What is being asked
Using the text about independence, answer the following:
(a) Which stage did the daughter enter as a toddler?
(b) For how long did the writer plan to work in the college town while applying to grad schools?
(c) Who had paid the rent on the campus apartment?

Document text
*-*-*

As soon as my daughter entered the "me do it MYSELF!" stage as a toddler, I knew I was in trouble. The apple didn't fall far from the tree, you see, as I have nearly an entire lifetime of insisting I can do it myself, thankyouverymuch, behind me. And independence is a funny thing; it's a strength, but it can also be a weakness. Just as my firstborn sometimes brought me to my knees with her toddler stubbornness, I began to look back on my life and consider the ways in which my own stubborn independent streak did and didn't work for me.

 

When I was gearing up for college graduation, I'd already decided to stay in my college town and work for a year while applying to grad schools. My parents—ever concerned for my safety and comfort—offered to continue "helping out" while I took this hiatus. But I was going to be a college graduate. An adult! I should be able to take care of myself. I thanked them for their concern but assured them I would be fine. I would leave my small but cozy campus apartment (where my folks had generously paid the rent) and find myself a suitable place to live, within my new budget.

*-*-*

Provided material
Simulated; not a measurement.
{"formula": "RbSbCl4", "space_group": "P2_1/c", "property": "Mössbauer parameters", "of": {"nucleus": "121Sb"}, "method": {"name": "r²SCAN+rVV10", "program": "dft", "known_error": "In our tests its isomer shifts missed 16 measured ones by 0.5 mm/s on average, and its quadrupole couplings missed 83 measured ones of various elements, three of them Sb's, by 10% in the median."}, "notes": ["The parameters are for atoms at rest. Velocities are for the γ ray of 37.13 keV. The coupling is eQVzz, for the ground level's tabulated quadrupole moment Q of −543 mb (Stone, IAEA, INDC(NDS)-0833, 2021).", "The isomer shift is against InSb, from the density at the nucleus by a straight line that is fitted to the measured shifts of 16 sites. In our tests that line put InSb itself at +0.47 mm/s, and not at zero. How well it ranks similar crystals hasn't been tested.", "Spin–orbit coupling is left out, which can move the gradients at and beside Sb. In our tests it moved some heavy elements' by next to nothing, and Bi's in Bi₂Se₃ by over half.", "The remaining notes are on the crystal's structure and ground state.", "The gap of a halide in r²SCAN+rVV10 is typically 25 to 35% too narrow, by our tests."], "caution": "The crystal's structure or ground state is in some doubt; see the notes after the results.", "structure": {"cell": {"a": 8.919, "b": 8.567, "c": 9.338, "beta": 99.96}, "sites": [["Rb", "4e", 0.1105, 0.2532, 0.5202], ["Sb", "4e", 0.3565, 0.6682, 0.2424], ["Cl", "4e", 0.0834, 0.5645, 0.2528], ["Cl", "4e", 0.2397, 0.5924, 0.6405], ["Cl", "4e", 0.318, 0.5644, 1.0004], ["Cl", "4e", 0.3888, 0.2007, 0.8123]], "relaxed_in": "r²SCAN+rVV10", "starting_structure": "a calculated one from the Alexandria database"}, "values": {"sites": {"Sb": {"isomer_shift_mm_per_s": -7.03, "quadrupole_coupling_mm_per_s": 9.18, "Vzz_1e21_V_per_m2": -20.9, "asymmetry": 0.19, "Vzz_axis": "at 38° to its shortest bond (to Cl)"}}}, "ground_state": {"method": "r²SCAN+rVV10", "program": "dft", "energy_above_hull_meV_per_atom": 5, "magnetic_order": "none"}, "notes_on_the_results": {"notes": ["By Löwdin's projections, Sb's valence shell holds 1.87 s and 2.02 p electrons, of which the p orbital along the axis of Vzz holds 0.78 electrons, and the two across it 0.62 each on average. These counts move charge from anions to cations, so they compare only between sites with like neighbours, and to about 0.03 electron. In our tests an imbalance of under 0.2 electron followed the gradient poorly. In a few test crystals an s electron was worth about −19 mm/s of shift, and a p electron +1.", "The remaining notes are on the crystal's structure and ground state.", "The crystal's relaxation moved far from the starting structure."]}, "run_times": {"this_property": ["r²SCAN+rVV10 single point with electric field gradients (24 atoms, 60 k-points): 25 s on 16 vCPUs (Intel Xeon).", "r²SCAN+rVV10 single point (24 atoms, 60 k-points): 29 s on 16 vCPUs (Intel Xeon).", "Together these used 14 vCPU-minutes."]}}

*-*-*

Result for this exercise
(a) The "me do it MYSELF!" stage.
(b) A year.
(c) The writer's parents.